During the return trip, in Tokyo’s airport, the only thought in my head was: Why am I coming back? I sat there in the empty terminal, thinking. How will I be able to continue with my job, my boring routine and my empty apartment? How can I go back to a country to which I have no attachment, except for my friends and family. I have so much to see, explore and discover. At that moment, I had nothing to look forward to. I brought all these feelings back with me to Canada. Two months after coming back, I was still struggling to find meaning. I couldn’t go through the post trip blues. Waking up in the morning asking myself why am I really here? Something had changed inside of me, and I realized it would never come back to the way it was before.

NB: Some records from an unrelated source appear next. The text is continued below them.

Interstitial Sn (Sn_i) in calcium orthostannate (Ca2SnO4) (Pbam, No. 55) was studied in r2SCAN with HSE06 band edges, where its zero-phonon line for hole capture in charge state +3 equals 2.51 eV, its relaxation energy for hole capture in charge state +3 equals 1.57 eV, its mean energy of the phonons coupled to hole capture by a centre of charge +3 equals 50 meV, its Huang–Rhys factor S (lower bound, hole capture, q = +3) equals 31.2, its classical energy barrier for hole capture by multiphonon emission at charge +3 equals 0.14 eV and its free-to-bound emission peak (radiative hole capture, initial q = +3) equals 0.95 eV.
The (101) surface of D022 Pd3V (I4/mmm, No. 139) (terminated by Pd over V) was studied in r2SCAN, where its vacuum work function equals 4.19 eV.
Within HSE06, interstitial Cd (Cd_i) in ordered Mg0.2Cd0.8Te (I-4m2, No. 119) (remark: further charges may be stable) is found to have a transition level ε(2+/1+) measured from the VBM of 1.55 eV, a transition level ε(2+/1+) measured down from the CBM of 0.31 eV, a transition level ε(1+/0) measured from the VBM of 1.71 eV and a transition level ε(1+/0) measured down from the CBM of 0.15 eV.
O substituting for Sb (O_Sb) in ordered AlSb0.25As0.75 (P-43m, No. 215) was studied in r2SCAN+rVV10 with HSE06 band edges, where its zero-phonon line for hole capture in charge state 0 equals 1.15 eV, its relaxation energy for hole capture in charge state 0 equals 0.44 eV, its mean energy of the phonons coupled to hole capture by a centre of charge 0 equals 32 meV, its Huang–Rhys factor S (lower bound, hole capture, q = 0) equals 13.7, its classical energy barrier for hole capture by multiphonon emission at charge 0 equals 0.29 eV and its free-to-bound emission peak (radiative hole capture, initial q = 0) equals 0.71 eV.
Sn as a dilute alloying solute in CuPt7 (Fm-3m, No. 225) was studied in r2SCAN (remark: it replaces Cu), where its ΔH_sol at saturation equals 0.17 eV and its volume difference relative to the pure host equals 7.1 Å³ per solute atom.
Si substituting for vanadium (Si_V) in VCu2RbS4 (Ama2, No. 40) (at the allowed chemical potentials that minimize its formation energy) was studied in r2SCAN with HSE06 band edges (remark: further charges may be stable), where its E_form (E_F at midgap) equals 0.45 eV.
Within r2SCAN, the (001) surface of Cu2BaF8 (C2, No. 5) (terminated by F over F) is found to have an average surface stress (f_xx + f_yy)/2 (positive in tension) of 0.4 N/m.
Within r2SCAN, the (111) surface of GaCoFeTi (F-43m, No. 216) (terminated by Ti over Co) is found to have a vacuum work function of 3.36 eV.
The (10-10) surface of HP-SnPdLa (terminated by a half-occupied layer of SnPdLa over Sn) was studied in r2SCAN, where its average surface stress (f_xx + f_yy)/2 (positive in tension) equals 1.0 N/m.
Within r2SCAN, the complex formed by Mg substituting for Ga and S substituting for As (Mg_Ga–S_As) in zinc-blende gallium(III) arsenide is found to have a lowest total energy found for defects 4.7 Å apart minus that of the nearest pair in the 0 charge state of 0.60 eV.
A vacancy on the H sublattice (V_H) in C6H3N2SBr (P-1, No. 2) (2i site, fractional coordinates 0.16, 0.39, 0.13, in equilibrium with the competing phases the host would decompose into) was studied in r2SCAN+rVV10 with HSE06 band edges (remark: further charges may be stable), where its E_form (E_F at midgap) equals 1.80 eV.
Al on the Ga site (Al_Ga) in luzonite Ga0.75Al0.25As (at the allowed chemical potentials that minimize its formation energy) was studied in r2SCAN with HSE06 band edges, where its E_form at the VBM (q = 0) equals 0.02 eV.
Al as a dilute alloying solute in PbCdEu (P63mc, No. 186) was studied in r2SCAN (remark: it replaces Pb), where its ΔH_sol at saturation equals -0.01 eV and its volume difference relative to the pure host equals -11.2 Å³ per solute atom.
Within r2SCAN+rVV10, a neutral O vacancy in CaB2O(OH)6·2H2O (P-1) (site 2i at 0.36 0.91 0.35, O-rich) is found to have an unrelaxed defect formation energy of 6.68 eV and a change in net magnetisation of 0.0 μB.
A configurationally random alloy of Sn0.25Cd0.75Se (P63mc, No. 186) was studied in HSE06 (remark: The cell didn't keep the structure that is given, since its atoms moved up to 1.1 Å from their sites, so its values are those of a distorted form), where its computed band-gap energy (incl. SOC) equals 1.42 eV.
Within r2SCAN+rVV10, RhBa4Se (C2/m, No. 12) is found to have a formation enthalpy of -0.84 eV atom⁻¹.
Li on Zn's site in AgZnInTe3 (Cm) was studied in r2SCAN+rVV10 with HSE06 band edges, where its transition level ε(0/1−) measured from the VBM equals 0.03 eV and its transition level ε(0/1−) measured down from the CBM equals 0.99 eV.
Within r2SCAN with HSE06 band edges, Er substituting for Zn (Er_Zn) in wurtzite zinc(II) oxide (P63mc, No. 186) (at the allowed chemical potentials that minimize its formation energy) (remark: further charges may be stable) is found to have an E_form (E_F at midgap) of -0.22 eV.
The (110) surface of rock-salt thulium antimonide (terminated by a half-occupied layer of TmSb over TmSb) was studied in r2SCAN+rVV10, where its average surface stress (f_xx + f_yy)/2 (positive in tension) equals 0.7 N/m.
Li on Sr's site in tetragonal SrTiO3 (I4/mcm) (in the growth that favours it most) was studied in r2SCAN with HSE06 band edges (remark: By its imaginary polar vibration the perfect crystal would distort at 0 K, and these numbers are for the undistorted form), where its E_form (E_F at midgap) equals 1.09 eV.
Within r2SCAN+rVV10 with HSE06 band edges, F substituting for S (F_S) in MgPSeS2 (C2/m, No. 12) is found to have a number of unpaired electrons in the +1 charge state of 0.00, a number of unpaired electrons in the 0 charge state of 1 and a number of unpaired electrons in the -1 charge state of 0.00.
SnP2Se6 (R3, No. 146) was studied in HSE06, where its computed bandgap in the monolayer limit equals 1.60 eV.
The (001) surface of AgTiF6 (P-1) (ending in half a plane of Ag over 2 F, from the bulk band edges) was studied in r2SCAN, where its ionisation energy equals 9.29 eV.
The (02-21) surface of IrSrBa3O6 (R-3c, No. 167) (terminated by O over BaSrO (out of BaSrO2) and O, from the bulk band edges) was studied in r2SCAN, where its ionisation energy equals 2.45 eV.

First-principles data

According to DFT-r2SCAN, Ca2ReC2 (space group Pnma, no. 62) has a ρ of 5.35 g cm⁻³, an energy relative to the most stable decomposition products of 53 meV atom⁻¹, an E_coh of 5.49 eV per atom and a DOS at the Fermi level of 0.22 per eV per atom.

At the DFT-r2SCAN level, ZrBeC (space group P63/mmc, no. 194) shows an electrical resistivity of a square nanowire 8 nm wide at 300 K (r2SCAN) of 29.2 μΩ cm.

According to r²SCAN+rVV10, KDyTe2 (space group R-3m, no. 166) has a ρ of 5.46 g cm⁻³ and an energy relative to the most stable decomposition products of -158 meV atom⁻¹.

At the DFT-r2SCAN level, MgAgSb (space group P-43m, no. 215) shows a ρ of 6.28 g cm⁻³ and an E_coh of 2.63 eV per atom.

At the DFT-r2SCAN level, NaCuMgSiS4 (space group Pc) shows a high-frequency relative permittivity of 4.70, a lowest optical phonon frequency at Γ of 63 1/cm and a highest Γ-point phonon frequency including LO–TO splitting of 555 1/cm.

According to r²SCAN, static, by perturbation theory, AgBiP2Se6 (space group R3) has a powder-averaged static SHG coefficient of 55.35 pm/V and a maximum co-polarised NLO coefficient d in the static limit of 78.88 pm/V.

According to DFT-r2SCAN, Eu2BN2Br (space group R-3m, no. 166) has a V/N of 20.7 Å^3/atom.

At the r²SCAN+U level, MnPdPt2O6 (space group P2/m, no. 10) shows a largest atomic magnetic moment of 3.39 μB, a magnetization of 0.34 T, an absolute spin polarisation at the Fermi level of 84 % and an energy advantage of parallel spin alignment over the best alternative arrangement of 14 meV per magnetic atom.

At the DFT-HSE06 level, TiTaOs4AlSi (space group P4/mmm, no. 123) (temperature: 300) shows a phonon thermal conductivity in the direction of highest conductivity at 300 K from HSE06 Boltzmann transport calculations of 21.38 W/(m K), a mean phonon thermal conductivity κph at 300 K for isotopically pure material (Boltzmann transport, HSE06) of 21.55 W/(m K), a 4ph share of the total scattering rate of heat-carrying phonons at 300 K (HSE06 phonon BTE) of 3.8 %, a phonon MFP at 50% of cumulative κL at 300 K from the HSE06 Boltzmann transport equation of 51.7 nm, a κph(300 K) along a from HSE06 Boltzmann transport calculations of 21.38 W/(m K) and a b-axis lattice thermal conductivity at 300 K (HSE06, phonon BTE) of 21.38 W/(m K).

At the r²SCAN+U level, TiO2(H) shows a bulk modulus K of 116 GPa. Experimentally, TiO2 (rutile, P42/mnm) has a bulk modulus of 215.5 GPa (adiabatic, ultrasonic).

According to r²SCAN's bands fitted to HSE06's (with spin-orbit coupling), BiSbSe4 (space group Cm, no. 8) (temperature: 600, bands: hse06, carriers: electrons, doping: 19) has a band gap used in the calculation (HSE06 with spin-orbit coupling) of 0.90 eV.

At the DFT-r2SCAN level, the (11-1) surface of SnGeO4 (space group P2/c) shows a surface energy σ of 1.40 J m⁻².

According to DFT-r2SCAN, InAlO3 (space group Pna21, no. 33) has a V/N of 11.3 Å^3/atom.

According to r²SCAN+rVV10, BiSb2As (space group R3m, no. 160) has a magnetic moment of 0.00 μ_B/atom.

At the DFT-HSE06 level, Sc2HfO5 (space group C2/c, no. 15) shows a calculated smallest valence-to-conduction band separation at the same k-point of 5.96 eV and a calculated energy gap including spin-orbit interaction of 5.84 eV.

At the r²SCAN+rVV10 level, Be3PdTe4 (space group P-4m2, no. 115) shows a formation enthalpy of -0.40 eV per atom.

According to DFT-r2SCAN, Li2GaAlSi2 (space group P-4m2) has a ρ of 2.71 g cm⁻³, an energy relative to the most stable decomposition products of 11 meV atom⁻¹ and an E_coh of 3.40 eV per atom.

According to a learned potential, on a structure that the potential relaxed and DFT didn't, Mg5Al6O14 (space group P-1, no. 2) has a volume after relaxation with a machine-learning interatomic potential instead of DFT of 9.27 Å^3/atom, a MLFF formation energy E_form of the MLFF-optimised structure without DFT re-optimisation of -3.329 eV per atom and a MLIP energy above competing phases (MLIP-relaxed structure, no DFT relaxation) of 50 meV atom⁻¹.

According to DFT-PBEsol, Ti7O8N3 (space group C2/m, no. 12) (wavelength: 555, thickness: 200) has an absolute reflectance anisotropy between polarizations at 555 nm of 4 points.

According to DFT-r2SCAN, BaCa2MgCd5AsP5 (space group P3m1, no. 156) has a ρ of 4.85 g cm⁻³, an energy relative to the most stable decomposition products of 12 meV atom⁻¹ and an E_coh of 3.01 eV per atom.

At the DFT-r2SCAN level, NaPt2Be2 (space group I4/mmm, no. 139) shows an electrical resistivity due to phonon scattering at 300 K in the direction of highest conductivity, calculated with r²SCAN of 18.30 μΩ cm, a ρ_max/ρ_min over crystal directions in r2SCAN of 1.78, a phonon contribution to the resistivity at 77 K (Ziman formula, r2SCAN meta-GGA) of 3.64 μΩ cm, a phonon-limited temperature coefficient of resistivity α (r2SCAN, 300 K) of 0.374 % per K, an electron transport lifetime τtr at 300 K (Drude model, r2SCAN) of 7.9 fs and an unscreened plasma frequency ωp from the r²SCAN functional of 5.38 eV.

According to r²SCAN+rVV10, Ti3Ge (space group Pm-3m, no. 221) has a V/N of 15.8 Å^3/atom.

According to r²SCAN+rVV10, the (010) face of Sr2Ag2Hg2Nb3O10 (space group Cmmm, no. 65) has a vacuum work function of 4.15 eV.

At the r²SCAN with the coupling to phonons level, TaNb6Al (space group R-3m) shows a r2SCAN Sommerfeld coefficient of 39.80 mJ/(mol K²).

And then a friend made me a job offer. It was a 2 years project, so I needed to plan ahead. I had to seriously sit down and think about what I was going to do. Before that point, I wouldn’t have been able to answer if you asked me what was I going to do in the next 2 years. I never really looked that far ahead nor planned for it. In the end, I ended up refusing his offer, but I am not sure if he knows how much it helped me break out of one of the hardest moments in my life. This was the trigger I needed to start a couple of projects and learn a new language. Everything began to make sense again. I had found new motivations and I now had something to work for.
Second Round
From the beginning, I never planned my trip to India so I could discover myself. I thought I had achieved that on my last adventures in south east Asia. I had looked through my head and soul and found everything I needed. When I started to look back on this trip, my first thoughts were that I didn’t change that much. My aspirations and projects for the future were the same and I still had a goal to look forward to. As time went on and I continued to reminisce about my trip with my family and friends, I realized how wrong I was.
My way of looking at the world around me didn’t change that much, but now I think I understand a little more how I can be part of it. The people I met along the road opened my eyes on allot of things. This amazing community of travelers, from so many backgrounds, are like me just trying to live their life in their own way. Many of us still looking for a way to fit into this crazy world, unsatisfied with where we are right now. Wanderers looking for where we belong. I am not alone. It’s OK not knowing. We are searching for a landing spot, maybe to just take off again.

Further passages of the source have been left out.